The great thing about independent films is that they can take more chances. If you're being bankrolled by a major studio, they will, more than likely call some of the shots. Ask Guillermo del Toro about studio interference on Mimic sometime. As the court sifted through the sordid plot of The Whole Truth, brought to us by Green Apple, it occurred to us that if some studio interference could have prevented just a few of the missteps in this film, it would have been worth giving up the indie cred. There's an interesting plot in here somewhere, but…DAMN.
Acting coach Angela Masters (Elisabeth Röhm, Angel) has developed a lucrative career by coaching defendants, teaching them to transform themselves to be more sympathetic to a jury. No matter what the crime, she's happy to be of service. Angela still works with her best friend Gary (Sean Patrick Flanery, Dexter), a down-on-his-luck actor who's carrying a torch for her. Her somewhat dubious profession becomes a problem after she assists Yaro Maroslav (Eric Roberts, The Expendables), a Russian gangster; after getting him off on a menacing charge, she inadvertently overhears him plotting a crime. Now she has to use all her acting ability to reassure Yaro that she isn't a threat, while simultaneously trying to convince a skeptical DA that after years of helping out criminals, she now wants to put Yaro behind bars.
It would be easy to pile on Röhm's performance, but that's probably not fair. She doesn't have any comedic experience, and it shows. Big time. The real faults, though, have to be laid at the feet of writer/director Colleen Patrick; in an interview (available on the movie's website), she points out that she chose Röhm for the lead specifically because she had no comedic experience; Patrick wanted Röhm's dramatic abilities to help support the comedy.
Well, that didn't work.
I've got a little experience performing comedy. The easiest way to screw up comedy is to try and force it. Röhm forces it. The thing is, in several scenes, she exhibits solid comedic timing, but with the physical, broader comedy, if she went any further over the top, she'd be in orbit.

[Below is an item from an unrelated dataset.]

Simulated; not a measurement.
{"formula": "CdH10C8O12", "space_group": "P-1", "property": "Seebeck coefficient against doping and temperature", "of": {"carriers": "electrons"}, "method": {"name": "Boltzmann equation at a constant relaxation time, on r²SCAN's bands with spin–orbit coupling and without rVV10", "program": "The DFT code and BoltzTraP2 26.3.1", "known_error": "In our only tests with gaps over 1 eV in r²SCAN, on three oxides and TiCoSb, whose gaps reach 2.2 eV, it fell short of all 14 measured coefficients, typically by a third."}, "notes": ["BoltzTraP2 interpolated the bands from 343 k-points that symmetry leaves distinct, and misses further points near the edges by about 1 meV.", "Each mass is that of one parabolic band with as many electrons and the same conductivity or Seebeck coefficient.", "While one sign of carrier conducts, the coefficient depends on how the relaxation time changes with energy, and not on its length. The second set of values has scattering in proportion to the density of states, which in doped crystals missed measurements by more, nearly always falling short, and sometimes had the wrong sign.", "The highest power factor is sought among the dopings of 10¹⁷ to 10²¹ per cm³ that give the coefficient the carriers' own sign, and leave the Fermi level within 0.5 eV of the gap.", "Doping only moves the Fermi level in the static crystal's bands, which is crude at 10²¹ per cm³. Phonon drag and polarons are left out, and whether the crystal can be so doped or so heated isn't calculated.", "The remaining notes are on the crystal's structure and ground state.", "The gap in r²SCAN+rVV10 is typically 20 to 30% too narrow, by our tests."], "caution": "Some of these results are doubtful; see the notes after them.", "structure": {"cell": {"a": 5.068, "b": 7.421, "c": 8.93, "alpha": 65.31, "beta": 77.41, "gamma": 75.08}, "sites": [["Cd", "1a", 0, 0, 0], ["H", "1b", 0, 0, 0.5], ["H", "1g", 0, 0.5, 0.5], ["H", "2i", 0.0888, 0.3935, 0.8634], ["H", "2i", 0.1863, 0.3035, 0.0394], ["H", "2i", 0.2453, 0.8157, 0.2889], ["H", "2i", 0.4709, 0.7629, 0.1517], ["C", "2i", 0.3211, 0.3138, 0.2885], ["C", "2i", 0.3662, 0.3311, 0.4389], ["C", "2i", 0.3688, 0.8002, 0.5623], ["C", "2i", 0.4095, 0.8242, 0.709], ["O", "2i", 0.1342, 0.3759, 0.1996], ["O", "2i", 0.1994, 0.2734, 0.9392], ["O", "2i", 0.1818, 0.8765, 0.4659], ["O", "2i", 0.228, 0.4145, 0.5365], ["O", "2i", 0.2723, 0.7822, 0.191], ["O", "2i", 0.2849, 0.9287, 0.7892]], "relaxed_in": "r²SCAN+rVV10", "starting_structure": "a measured one from the Crystallography Open Database"}, "values": {"net_doping_per_cm3": [1e+18, 1e+19, 1e+20, 1e+21], "seebeck_coefficient_microvolt_per_K": {"300 K": [-698, -500, -300, -91], "600 K": [-730, -531, -332, -122], "900 K": [-745, -547, -347, -139]}, "seebeck_coefficient_with_scattering_by_density_of_states_microvolt_per_K": {"300 K": [-726, -528, -330, -124], "600 K": [-758, -560, -360, -146], "900 K": [-764, -566, -366, -153]}, "seebeck_coefficient_by_axis_microvolt_per_K": {"best conducting": {"300 K": [-700, -502, -302, -93], "600 K": [-731, -532, -333, -123], "900 K": [-746, -547, -348, -139]}, "second": {"300 K": [-632, -433, -232, -6], "600 K": [-664, -466, -266, -57], "900 K": [-719, -521, -324, -155]}, "third": {"300 K": [-636, -437, -236, -18], "600 K": [-678, -479, -280, -84], "900 K": [-750, -552, -356, -200]}}, "conductivity_over_relaxation_time_1e18_per_ohm_m_s": {"300 K": [0.0085, 0.085, 0.85, 8.0], "600 K": [0.0079, 0.079, 0.78, 7.4], "900 K": [0.0071, 0.071, 0.71, 6.6]}, "conductivity_over_relaxation_time_by_axis_1e18_per_ohm_m_s": {"best conducting": {"300 K": [0.025, 0.25, 2.5, 24], "600 K": [0.023, 0.23, 2.3, 22], "900 K": [0.021, 0.21, 2.1, 19]}, "second": {"300 K": [0.00064, 0.0063, 0.06, 0.28], "600 K": [0.00034, 0.0034, 0.032, 0.19], "900 K": [0.00024, 0.0024, 0.023, 0.17]}, "third": {"300 K": [0.00018, 0.0018, 0.017, 0.084], "600 K": [0.0001, 0.001, 0.0099, 0.064], "900 K": [8.2e-05, 0.00082, 0.008, 0.066]}}, "fermi_level_above_the_conduction_band_bottom_eV": {"300 K": [-0.16, -0.1, -0.04, 0.05], "600 K": [-0.35, -0.23, -0.11, 0.04], "900 K": [-0.55, -0.38, -0.19, 0.02]}, "conductivity_mass_in_electron_masses": {"300 K": [3.3, 3.3, 3.3, 3.5], "600 K": [3.6, 3.6, 3.6, 3.8], "900 K": [4.0, 4.0, 4.0, 4.3]}, "seebeck_mass_in_electron_masses": {"300 K": [4.9, 4.9, 4.7, 3.2], "600 K": [3.1, 3.1, 3.0, 2.3], "900 K": [2.3, 2.3, 2.3, 1.8]}, "highest_power_factor_over_relaxation_time_1e10_W_per_m_K2_s": {"300 K": 10, "600 K": 14, "900 K": 14}, "doping_at_that_power_factor_per_cm3": {"300 K": 4e+20, "600 K": 5e+20, "900 K": 6e+20}, "seebeck_coefficient_at_that_power_factor_microvolt_per_K": {"300 K": -184, "600 K": -191, "900 K": -193}, "gap_of_these_bands_eV": 3.05}, "ground_state": {"method": "r²SCAN+rVV10", "program": "dft", "energy_above_hull_meV_per_atom": 201, "magnetic_order": "none"}, "notes_on_the_results": {"notes": ["The bands have a gap of 3.05 eV, against a gap of 3.05 eV without spin–orbit coupling.", "Within 0.3 eV of their bottom, the conduction bands have minima at the zone-boundary point k = (0.5, 0, 0.5) (one valley). Here k is in the reciprocal axes of the conventional cell. Valleys with a barrier of under 15 meV between them count as one.", "The values without an axis are for grains of all orientations side by side. In so low a symmetry the axes are the conductivity's principal ones, which are found anew at each doping and temperature. It can conduct under 5% as well along the second and along the third as it does at best, so the coefficient there is of little use.", "The remaining notes are on the crystal's structure and ground state.", "Its volume ends 6% smaller than in the measured structure from which it began. The calculation leaves out thermal and zero-point expansion."]}, "run_times": {"this_property": ["r²SCAN single point, 2 runs (31 atoms): 8 s (36 k-points) and 19 s (150 k-points) on 16 vCPUs.", "r²SCAN single point with band energies, 2 runs (31 atoms, 36 k-points): 11 s (bands at 44 k-points) and 16 s (bands at 101 k-points) on 16 vCPUs (AMD EPYC).", "r²SCAN+SOC single point with band energies, 3 runs (31 atoms, 36 k-points): from 62 s (bands at 76 k-points) to 1.9 min (bands at 152 k-points) on 16 vCPUs (Intel Xeon), summing to 4.8 min.", "BoltzTraP2, band interpolation and Boltzmann transport (31 atoms, 9 bands, 343 irreducible k-points): 4 s on 4 vCPUs (AMD EPYC).", "BoltzTraP2, band interpolation and search for valleys (31 atoms, 9 bands, 343 irreducible k-points): 2 s on 4 vCPUs (AMD EPYC).", "Together these used 92 vCPU-minutes."]}}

The idea is great—someone who coaches criminals on how to get acquitted getting hoisted on her own petard—there's potential for both great drama and great comedy in there, and it's not difficult to imagine a sublimely dark comedy emerging. However, at some point Patrick decided to take a broader route, which is fine, except that she went too far adding massive doses of farce to the proceedings, levels of farce traditionally reserved for bad '80s teen sexploitation comedies. Toss in subplots that serve no point, save to set up an out of the blue happy ending, and a complete lack of chemistry between Angela and Gary, her supposed romantic interest, and the result is a movie that leaves you scratching your head and murmuring, "Was this really the movie they intended to make?"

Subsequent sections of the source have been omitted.